> _ASSIGNMENT_
According to the worklog on SLAVE_TRANSACTION_RETRIES in MTS mode, what happens to the worker if a transaction still fails with a temporary error after being retried SLAVE_TRANSACTION_RETRIES times?

> _PASSAGE PROVIDED_
────────────────────────────────────────
WL#6964: MTS: Support SLAVE_TRANSACTION_RETRIES in MTS mode

Affects: Server-5.7   —   Status: Complete   —   Priority: Medium

Summary
=======

This worklog enables the feature that attempts to retry a transaction
after a temporary failure in MTS replication slave servers.

Currently, only non-MTS replication slave servers attempts to retry a
transaction after a temporary failure.

References
==========

This WL addresses a feature request of: 
 BUG#68465 MAKE SLAVE_TRANSACTION_RETRIES WORK WITH MTS
Functional Requirements
=======================

F-1: When the slave worker encounters an temporary error, it should rollback the 
     transaction and try to apply the failed transaction again 
     if SLAVE_TRANSACTION_RETRIES is greater than zero. And the slave worker
     should retry the transaction at most SLAVE_TRANSACTION_RETRIES times.

     If the transaction still fails with temporary error after retried 
     SLAVE_TRANSACTION_RETRIES times, the worker will be stopped with an error.
────────────────────────────────────────
> _RAW DATA_
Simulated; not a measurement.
{"material": "P4/mbm Mo₃B₂(110) on Fm-3m La(110)", "family": "joints between two conductors", "design": {"substrate": "La Fm-3m", "film": "Mo3B2", "fit": 1}, "method": "One abrupt interface between two stoichiometric slabs in vacuum, at 0 K, with the film strained to the substrate. Indices are on the axes of each space group's standard setting. Each crystal was relaxed beforehand in r²SCAN+rVV10 in VASP. The learned potential PET-MAD ranked its faces and endings, and with D3 chose the arrangement, and but for magnetic metals and some other magnets set the film's thinning and inner displacements and each slab's far face, which DFT holds as they are. r²SCAN+rVV10 in our DFT code (PAW, 480 eV, dipole correction) relaxed up to 6 Å on each side of the interface, and the same atoms of each slab alone, for up to three pairs of endings. The values are those of the pair with the highest work of separation less the cost of its two cuts, which is the potential's less what the bare slabs gain in DFT.", "check_against_measurements": {"summary": "The works were compared with published values for 30 pairs. The 6 pairs of solid elements, whose values rest on estimated surface energies, were 0.27 J/m² off (root mean square), but the 24 of a metal on a carbide, nitride or boride, mostly measured as liquid drops and then raised by 28% (the median by which the solid metals' calculated surface energies exceed their liquids' measured surface tensions), were 1.3 J/m² too high on average, and their differences hardly beat predicting none (1.15 against 1.26 J/m²). The work functions of 41 faces, nearly all of elements, were 0.31 eV off, and 0.11 eV too low on average. Works between other compounds, and the distance, are unchecked. About a fifth of the library was added after this comparison: most of its magnets, ordered alloys and semimetals, every crystal of over 24 atoms, and those with Pr, Nd or a noble gas.", "properties": {"work of separation": {"bar": "missed, with an error in a change of 1.18 J/m², against a bar of 0.45 and 1.44 for predicting no change", "least_change_taken_as_resolved": "1.45 J/m²"}, "contact potential": {"bar": "missed, with an error in a change of 0.41 eV, against a bar of 0.30 and 0.82 for predicting no change", "least_change_taken_as_resolved": "0.45 eV"}}}, "warnings": ["Nothing tests how far the two crystals would react in time, or whether this interface could be grown. Other faces, endings or oxygen contents can give very different values."], "caution": "Some of these results are doubtful; see the notes after them.", "substrate": {"formula": "La", "space_group": "Fm-3m", "lattice_lengths_A": [5.255, 5.255, 5.255], "face": "(110)", "cells_in_the_ending": 1, "outer_planes_before_relaxing": "La, La at 1.9 Å", "bare_work_function_eV": 2.92}, "film": {"formula": "Mo3B2", "space_group": "P4/mbm", "lattice_lengths_A": [6.01, 6.01, 3.142], "face": "(110)", "cells_in_the_ending": 1, "outer_planes_before_relaxing": "B, Mo at 0.5 Å, Mo₂ at 1.2 Å, Mo at 1.8 Å", "on_the_relaxed_bare_face": "each element's outermost atom lies at a depth of 0.0 Å for B and 0.4 Å for Mo", "note": "The lattice lengths are the unstrained crystal's, and the bare levels the strained film's.", "bare_work_function_eV": 5.11}, "fit": "3 cells of Mo₃B₂(110) on 4 of La(110), with [001] along [1-1-1], in 78.1 Å² and 118 atoms; the film is strained by +0.9% and −3.5% in the plane and +0.9% along its normal", "values": {"work_of_separation_J_per_m2": 3.67, "shortest_distance_across_A": 2.52, "contact_potential_eV": 2.19}, "standard_errors": {"work_of_separation_J_per_m2": 0.19, "contact_potential_eV": 0.05, "shortest_distance_across_A": 0.04}, "definitions": {"work_of_separation_J_per_m2": "The energy to part the interface into two relaxed slabs, with the film still strained.", "shortest_distance_across_A": "The shortest distance between an atom of the substrate and one of the film.", "contact_potential_eV": "The film's work function less the substrate's, on the bare faces that join.", "standard_errors": "Rough allowances for tied endings, a field in a slab, charge in r²SCAN's bands or a semimetal's gap on the k-mesh. They aren't statistical, and leave out the method's own error."}, "search": ["the learned potential PET-MAD, with D3's dispersion, relaxed 30 placings of 3 pairs of endings, and has a work of separation of 3.68 J/m² for this one", "Mo₃B₂ ends, before relaxing and in one cell of its face, in B, Mo at 0.5 Å, Mo₂ at 1.2 Å, Mo at 1.8 Å"], "other_endings": ["in the same DFT with Mo₃B₂ ending in B, Mo₂B₂ at 1.0 Å, B at 1.9 Å, Mo at 2.4 Å, which ranks 0.12 J/m² behind: contact potential +2.08 eV and work of separation 3.28 J/m², with a bare work function of 5.00 eV for Mo₃B₂ and B–La nearest across (its joined cell's furthest atom, of La, moved 2.16 Å; less sure, for a rearranged joined cell, a rearranged bare slab and a slab that may have changed form)", "in the same DFT with Mo₃B₂ ending in Mo, Mo₂ at 0.7 Å, Mo at 1.3 Å, B at 1.8 Å, which ranks 0.36 J/m² behind: contact potential +2.03 eV and work of separation 3.05 J/m², with a bare work function of 4.94 eV for Mo₃B₂ and Mo–La nearest across (its joined cell's furthest atom, of La, moved 2.30 Å; less sure, for a rearranged joined cell, a rearranged bare slab and a slab that may have changed form)", "another pair of endings ties with the first, in this ranking or in the potential's alone, so its values could have come first"], "bonding": "shortest distance across 2.52 Å (B–La, the film's atom first); contacts within 1.17 times their covalent radii and 0.7 Å of both atoms' shortest: B–La 12.8 per nm² at 2.52–2.84 Å, Mo–La 21.8 per nm² at 2.92–3.61 Å", "structure": {"cell_A": [[7.431, 5.255, 0.0], [-7.431, 5.255, 0.0], [0.0, 0.0, 36.0]], "symbols": "La La La La La La La La La La La La La La La La La La La La La La La La La La La La Mo Mo B B B Mo Mo Mo Mo B Mo Mo B B B Mo Mo Mo Mo B Mo Mo B B B Mo Mo Mo Mo B Mo Mo B B B Mo Mo Mo Mo B Mo Mo B B B Mo Mo Mo Mo B Mo Mo B B B Mo Mo Mo Mo B Mo Mo B B B Mo Mo Mo Mo B Mo Mo B B B Mo Mo Mo Mo B Mo Mo B B B Mo Mo Mo Mo B", "substrate_atoms": 28, "positions_from_the_learned_potential_A": [[-3.72, 5.22, 6.53], [-1.87, 7.86, 8.15], [-3.71, 5.26, 10.01], [-1.86, 7.88, 11.88], [-3.88, 5.17, 13.16], [-3.87, 7.36, 16.02], [-6.11, 5.43, 16.35], [-0.01, 10.48, 6.53], [1.84, 2.61, 8.15], [-7.43, 5.26, 10.01], [1.86, 2.63, 11.88], [-0.2, 0.35, 13.21], [-0.5, 2.64, 16.15], [5.5, 4.58, 16.1], [-0.01, 5.22, 6.53], [1.84, 7.86, 8.15], [0.0, 5.26, 10.01], [1.86, 7.88, 11.88], [-0.09, 4.87, 13.13], [0.97, 7.84, 15.38], [-1.26, 5.93, 15.77], [3.71, 5.22, 6.53], [-1.87, 2.61, 8.15], [3.72, 5.26, 10.01], [-1.86, 2.63, 11.88], [3.59, 5.35, 13.29], [-3.41, 3.09, 15.57], [1.93, 4.74, 16.26], [3.64, 7.16, 29.41], [-5.63, 4.52, 29.42], [-1.55, 1.37, 29.47], [6.99, 5.05, 29.47], [-3.47, 4.09, 28.68], [5.2, 4.96, 28.1], [-4.69, 5.82, 27.44], [-2.25, 2.35, 27.43], [2.72, 8.47, 26.76], [6.44, 5.84, 26.26], [-1.38, 9.02, 25.26], [4.35, 6.17, 25.27], [-4.03, 4.88, 25.29], [-2.91, 3.3, 25.29], [6.44, 5.84, 24.32], [2.72, 8.47, 23.82], [-2.23, 2.34, 23.15], [-4.71, 5.84, 23.16], [5.2, 4.97, 22.5], [-3.47, 4.08, 21.97], [3.59, 7.23, 21.0], [-5.57, 4.43, 21.01], [-1.55, 1.4, 21.04], [7.02, 5.04, 21.05], [-3.46, 4.07, 20.07], [5.21, 4.96, 19.62], [-4.69, 5.84, 18.88], [-2.26, 2.29, 18.79], [2.7, 8.44, 18.41], [6.51, 5.89, 18.01], [1.17, 5.41, 29.41], [-0.68, 8.02, 29.42], [3.41, 4.87, 29.47], [4.52, 3.3, 29.47], [1.48, 7.59, 28.68], [2.72, 3.21, 28.1], [0.26, 9.32, 27.44], [2.71, 5.86, 27.43], [0.25, 6.72, 26.76], [3.96, 4.09, 26.26], [-3.86, 7.27, 25.26], [1.87, 4.42, 25.27], [0.92, 8.38, 25.29], [2.05, 6.8, 25.29], [3.96, 4.09, 24.32], [0.25, 6.72, 23.82], [2.72, 5.84, 23.15], [0.25, 9.34, 23.16], [2.72, 3.21, 22.51], [1.48, 7.59, 21.98], [1.1, 5.49, 21.01], [-0.62, 7.94, 21.01], [3.39, 4.89, 21.05], [4.53, 3.27, 21.05], [1.47, 7.59, 20.08], [2.71, 3.22, 19.63], [0.21, 9.33, 18.83], [2.77, 5.87, 18.83], [0.23, 6.74, 18.42], [3.92, 4.04, 18.02], [-1.31, 3.66, 29.41], [-3.16, 6.27, 29.42], [0.93, 3.12, 29.47], [2.04, 1.55, 29.47], [-0.99, 5.84, 28.68], [0.25, 1.46, 28.1], [-2.22, 7.57, 27.44], [0.23, 4.11, 27.43], [-2.23, 4.96, 26.76], [1.49, 2.34, 26.26], [-6.33, 5.52, 25.26], [-0.6, 2.66, 25.27], [-1.55, 6.63, 25.29], [-0.43, 5.05, 25.29], [1.49, 2.34, 24.32], [-2.23, 4.96, 23.82], [0.24, 4.09, 23.16], [-2.23, 7.59, 23.15], [0.25, 1.46, 22.51], [-1.0, 5.84, 21.97], [-1.36, 3.74, 21.0], [-3.1, 6.19, 21.01], [0.91, 3.15, 21.06], [2.06, 1.53, 21.06], [-1.02, 5.84, 20.06], [0.27, 1.49, 19.61], [-2.23, 7.59, 18.81], [0.22, 4.12, 18.83], [-2.28, 4.94, 18.39], [1.53, 2.4, 17.91]], "relaxed_positions_A": [[-3.72, 5.22, 6.53], [-1.87, 7.86, 8.15], [-3.71, 5.26, 10.01], [-1.86, 7.88, 11.88], [-3.69, 5.23, 13.38], [-3.96, 7.39, 16.4], [-6.14, 5.44, 16.74], [-0.01, 10.48, 6.53], [1.84, 2.61, 8.15], [-7.43, 5.26, 10.01], [1.86, 2.63, 11.88], [0.06, 0.1, 13.43], [-0.51, 2.65, 16.48], [5.51, 4.65, 16.43], [-0.01, 5.22, 6.53], [1.84, 7.86, 8.15], [0.0, 5.26, 10.01], [1.86, 7.88, 11.88], [0.1, 5.19, 13.32], [1.03, 7.85, 15.75], [-1.23, 6.04, 16.08], [3.71, 5.22, 6.53], [-1.87, 2.61, 8.15], [3.72, 5.26, 10.01], [-1.86, 2.63, 11.88], [3.72, 5.21, 13.5], [-3.45, 3.15, 15.9], [1.94, 4.72, 16.63], [3.64, 7.22, 29.81], [-5.64, 4.57, 29.82], [-1.55, 1.42, 29.87], [6.99, 5.11, 29.87], [-3.47, 4.14, 29.08], [5.2, 5.02, 28.5], [-4.7, 5.87, 27.83], [-2.25, 2.41, 27.83], [2.72, 8.52, 27.16], [6.44, 5.89, 26.66], [-1.38, 9.07, 25.66], [4.35, 6.22, 25.66], [-4.03, 4.93, 25.69], [-2.91, 3.35, 25.69], [6.44, 5.89, 24.72], [2.72, 8.52, 24.22], [-2.24, 2.39, 23.55], [-4.71, 5.89, 23.57], [5.2, 5.02, 22.89], [-3.47, 4.14, 22.35], [3.59, 7.28, 21.38], [-5.58, 4.51, 21.39], [-1.55, 1.44, 21.42], [7.01, 5.1, 21.43], [-3.47, 4.14, 20.47], [5.21, 5.01, 19.98], [-4.69, 5.89, 19.24], [-2.26, 2.38, 19.16], [2.71, 8.49, 18.81], [6.5, 5.95, 18.35], [1.16, 5.46, 29.81], [-0.68, 8.07, 29.82], [3.4, 4.92, 29.87], [4.51, 3.36, 29.87], [1.48, 7.64, 29.08], [2.72, 3.27, 28.5], [0.26, 9.38, 27.83], [2.71, 5.91, 27.83], [0.24, 6.77, 27.16], [3.96, 4.14, 26.66], [-3.86, 7.32, 25.66], [1.87, 4.47, 25.66], [0.92, 8.44, 25.69], [2.04, 6.85, 25.69], [3.96, 4.14, 24.72], [0.24, 6.77, 24.22], [2.72, 5.9, 23.56], [0.25, 9.39, 23.56], [2.72, 3.27, 22.89], [1.48, 7.64, 22.36], [1.11, 5.53, 21.39], [-0.62, 8.0, 21.39], [3.4, 4.94, 21.43], [4.53, 3.34, 21.42], [1.48, 7.64, 20.49], [2.72, 3.28, 19.98], [0.22, 9.36, 19.21], [2.76, 5.93, 19.19], [0.23, 6.78, 18.81], [3.93, 4.1, 18.35], [-1.31, 3.71, 29.81], [-3.16, 6.32, 29.82], [0.93, 3.17, 29.87], [2.03, 1.6, 29.87], [-1.0, 5.89, 29.08], [0.24, 1.51, 28.5], [-2.22, 7.62, 27.83], [0.23, 4.16, 27.83], [-2.23, 5.02, 27.16], [1.48, 2.39, 26.66], [-6.34, 5.57, 25.66], [-0.61, 2.72, 25.66], [-1.56, 6.68, 25.69], [-0.43, 5.1, 25.69], [1.48, 2.39, 24.72], [-2.23, 5.02, 24.22], [0.24, 4.14, 23.57], [-2.23, 7.64, 23.56], [0.25, 1.52, 22.89], [-0.99, 5.89, 22.35], [-1.36, 3.77, 21.38], [-3.1, 6.26, 21.39], [0.92, 3.2, 21.43], [2.05, 1.59, 21.44], [-1.01, 5.89, 20.47], [0.26, 1.54, 19.98], [-2.21, 7.63, 19.16], [0.22, 4.18, 19.2], [-2.26, 5.0, 18.77], [1.5, 2.44, 18.27]], "largest_force_eV_per_A": 0.065}, "notes_on_the_results": {"warnings": ["The joined cell has rearranged, moving an atom of La in La by 2.5 Å, and another search could end elsewhere.", "Alone, the slab of La has rearranged, moving an atom of La by 2.0 Å. Its bare levels are that slab's, and the work is measured against it.", "In the joined cell, through much of the slab of La, some distances between neighbours have changed by about 0.4 Å beyond any strain, so it may no longer have the structure that is named."]}, "run_times": ["structure search with the learned potential PET-MAD and D3 (118 atoms): 289 s on 16 vCPUs (AMD EPYC).", "r²SCAN+rVV10 relaxation of a slab in our DFT code, 5 runs (90 to 118 atoms): 72 to 626 s each on 16 vCPUs (Intel Xeon).", "r²SCAN+rVV10 single point of a slab in our DFT code, 5 runs (90 to 118 atoms): 47 to 292 s each on 16 vCPUs (AMD EPYC, Intel Xeon).", "r²SCAN+rVV10 relaxation of a slab in our DFT code (28 atoms): 378 s on 16 vCPUs (Intel Xeon).", "r²SCAN+rVV10 single point of a slab in our DFT code, 2 runs (28 to 118 atoms): 166 to 1,269 s each on 16 vCPUs (Intel Xeon).", "r²SCAN+rVV10 relaxation of a slab in our DFT code (118 atoms): 1,694 s on 16 vCPUs (Intel Xeon)."]}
────────────────────────────────────────
> _SOLUTION TO THIS EXERCISE_
The worker will be stopped with an error.